YOUR GOAL -
Answer with the exact lines of the following material from the one containing "ZnCdSr₂O₂S₂ (#156); rVV10;" through the one containing "SnZr₃Se₆Te₂ (#1), under", both end lines included.

╭──

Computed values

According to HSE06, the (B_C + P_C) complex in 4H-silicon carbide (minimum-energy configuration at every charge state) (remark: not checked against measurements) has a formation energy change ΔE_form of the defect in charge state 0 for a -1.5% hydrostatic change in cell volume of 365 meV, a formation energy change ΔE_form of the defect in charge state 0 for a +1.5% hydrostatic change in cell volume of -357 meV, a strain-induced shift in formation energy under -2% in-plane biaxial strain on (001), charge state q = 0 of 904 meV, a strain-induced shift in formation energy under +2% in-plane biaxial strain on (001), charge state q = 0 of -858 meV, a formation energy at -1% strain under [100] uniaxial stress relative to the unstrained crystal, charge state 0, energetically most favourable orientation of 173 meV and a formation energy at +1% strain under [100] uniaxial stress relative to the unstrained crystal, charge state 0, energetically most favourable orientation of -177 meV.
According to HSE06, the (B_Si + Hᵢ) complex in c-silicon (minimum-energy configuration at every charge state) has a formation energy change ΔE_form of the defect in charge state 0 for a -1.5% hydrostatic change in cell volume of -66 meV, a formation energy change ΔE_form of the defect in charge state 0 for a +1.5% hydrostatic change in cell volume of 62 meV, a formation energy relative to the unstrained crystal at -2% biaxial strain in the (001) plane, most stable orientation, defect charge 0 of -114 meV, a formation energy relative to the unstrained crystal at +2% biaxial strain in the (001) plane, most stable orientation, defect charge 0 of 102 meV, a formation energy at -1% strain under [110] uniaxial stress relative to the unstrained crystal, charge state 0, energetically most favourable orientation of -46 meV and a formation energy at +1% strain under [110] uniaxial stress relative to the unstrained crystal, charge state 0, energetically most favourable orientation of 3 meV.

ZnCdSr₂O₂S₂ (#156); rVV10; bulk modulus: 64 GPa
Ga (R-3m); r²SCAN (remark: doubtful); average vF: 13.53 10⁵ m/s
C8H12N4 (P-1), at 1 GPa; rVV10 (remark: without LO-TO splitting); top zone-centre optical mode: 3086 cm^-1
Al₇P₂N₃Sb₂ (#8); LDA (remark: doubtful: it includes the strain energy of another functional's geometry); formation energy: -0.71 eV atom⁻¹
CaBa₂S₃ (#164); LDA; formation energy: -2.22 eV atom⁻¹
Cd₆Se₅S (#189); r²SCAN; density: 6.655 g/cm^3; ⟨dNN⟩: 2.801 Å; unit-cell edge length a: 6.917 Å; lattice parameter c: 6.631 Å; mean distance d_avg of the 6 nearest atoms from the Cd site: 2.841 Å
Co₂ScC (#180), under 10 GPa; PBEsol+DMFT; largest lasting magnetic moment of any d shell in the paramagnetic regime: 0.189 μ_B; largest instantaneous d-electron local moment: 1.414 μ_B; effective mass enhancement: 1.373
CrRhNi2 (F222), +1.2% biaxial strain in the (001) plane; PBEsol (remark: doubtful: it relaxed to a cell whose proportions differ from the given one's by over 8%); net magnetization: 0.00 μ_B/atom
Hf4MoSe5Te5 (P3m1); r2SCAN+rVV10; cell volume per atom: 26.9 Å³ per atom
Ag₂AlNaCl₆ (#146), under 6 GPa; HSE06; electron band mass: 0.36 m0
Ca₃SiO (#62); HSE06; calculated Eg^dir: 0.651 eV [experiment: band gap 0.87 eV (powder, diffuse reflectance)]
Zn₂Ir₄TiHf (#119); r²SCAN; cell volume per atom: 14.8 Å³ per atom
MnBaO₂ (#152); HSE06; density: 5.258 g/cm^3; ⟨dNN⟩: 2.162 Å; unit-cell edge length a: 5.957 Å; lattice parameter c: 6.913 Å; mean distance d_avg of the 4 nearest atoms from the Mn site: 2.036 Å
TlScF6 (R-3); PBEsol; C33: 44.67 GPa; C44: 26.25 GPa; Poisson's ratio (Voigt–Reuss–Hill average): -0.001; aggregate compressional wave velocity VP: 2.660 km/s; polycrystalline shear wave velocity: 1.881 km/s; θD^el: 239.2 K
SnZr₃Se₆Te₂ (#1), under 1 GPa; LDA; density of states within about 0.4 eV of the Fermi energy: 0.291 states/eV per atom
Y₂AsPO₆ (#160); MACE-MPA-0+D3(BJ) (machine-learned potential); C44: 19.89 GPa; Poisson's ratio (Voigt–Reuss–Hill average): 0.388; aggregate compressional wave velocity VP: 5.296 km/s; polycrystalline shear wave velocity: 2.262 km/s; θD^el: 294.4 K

╰──

REPLY -
ZnCdSr₂O₂S₂ (#156); rVV10; bulk modulus: 64 GPa
Ga (R-3m); r²SCAN (remark: doubtful); average vF: 13.53 10⁵ m/s
C8H12N4 (P-1), at 1 GPa; rVV10 (remark: without LO-TO splitting); top zone-centre optical mode: 3086 cm^-1
Al₇P₂N₃Sb₂ (#8); LDA (remark: doubtful: it includes the strain energy of another functional's geometry); formation energy: -0.71 eV atom⁻¹
CaBa₂S₃ (#164); LDA; formation energy: -2.22 eV atom⁻¹
Cd₆Se₅S (#189); r²SCAN; density: 6.655 g/cm^3; ⟨dNN⟩: 2.801 Å; unit-cell edge length a: 6.917 Å; lattice parameter c: 6.631 Å; mean distance d_avg of the 6 nearest atoms from the Cd site: 2.841 Å
Co₂ScC (#180), under 10 GPa; PBEsol+DMFT; largest lasting magnetic moment of any d shell in the paramagnetic regime: 0.189 μ_B; largest instantaneous d-electron local moment: 1.414 μ_B; effective mass enhancement: 1.373
CrRhNi2 (F222), +1.2% biaxial strain in the (001) plane; PBEsol (remark: doubtful: it relaxed to a cell whose proportions differ from the given one's by over 8%); net magnetization: 0.00 μ_B/atom
Hf4MoSe5Te5 (P3m1); r2SCAN+rVV10; cell volume per atom: 26.9 Å³ per atom
Ag₂AlNaCl₆ (#146), under 6 GPa; HSE06; electron band mass: 0.36 m0
Ca₃SiO (#62); HSE06; calculated Eg^dir: 0.651 eV [experiment: band gap 0.87 eV (powder, diffuse reflectance)]
Zn₂Ir₄TiHf (#119); r²SCAN; cell volume per atom: 14.8 Å³ per atom
MnBaO₂ (#152); HSE06; density: 5.258 g/cm^3; ⟨dNN⟩: 2.162 Å; unit-cell edge length a: 5.957 Å; lattice parameter c: 6.913 Å; mean distance d_avg of the 4 nearest atoms from the Mn site: 2.036 Å
TlScF6 (R-3); PBEsol; C33: 44.67 GPa; C44: 26.25 GPa; Poisson's ratio (Voigt–Reuss–Hill average): -0.001; aggregate compressional wave velocity VP: 2.660 km/s; polycrystalline shear wave velocity: 1.881 km/s; θD^el: 239.2 K
SnZr₃Se₆Te₂ (#1), under 1 GPa; LDA; density of states within about 0.4 eV of the Fermi energy: 0.291 states/eV per atom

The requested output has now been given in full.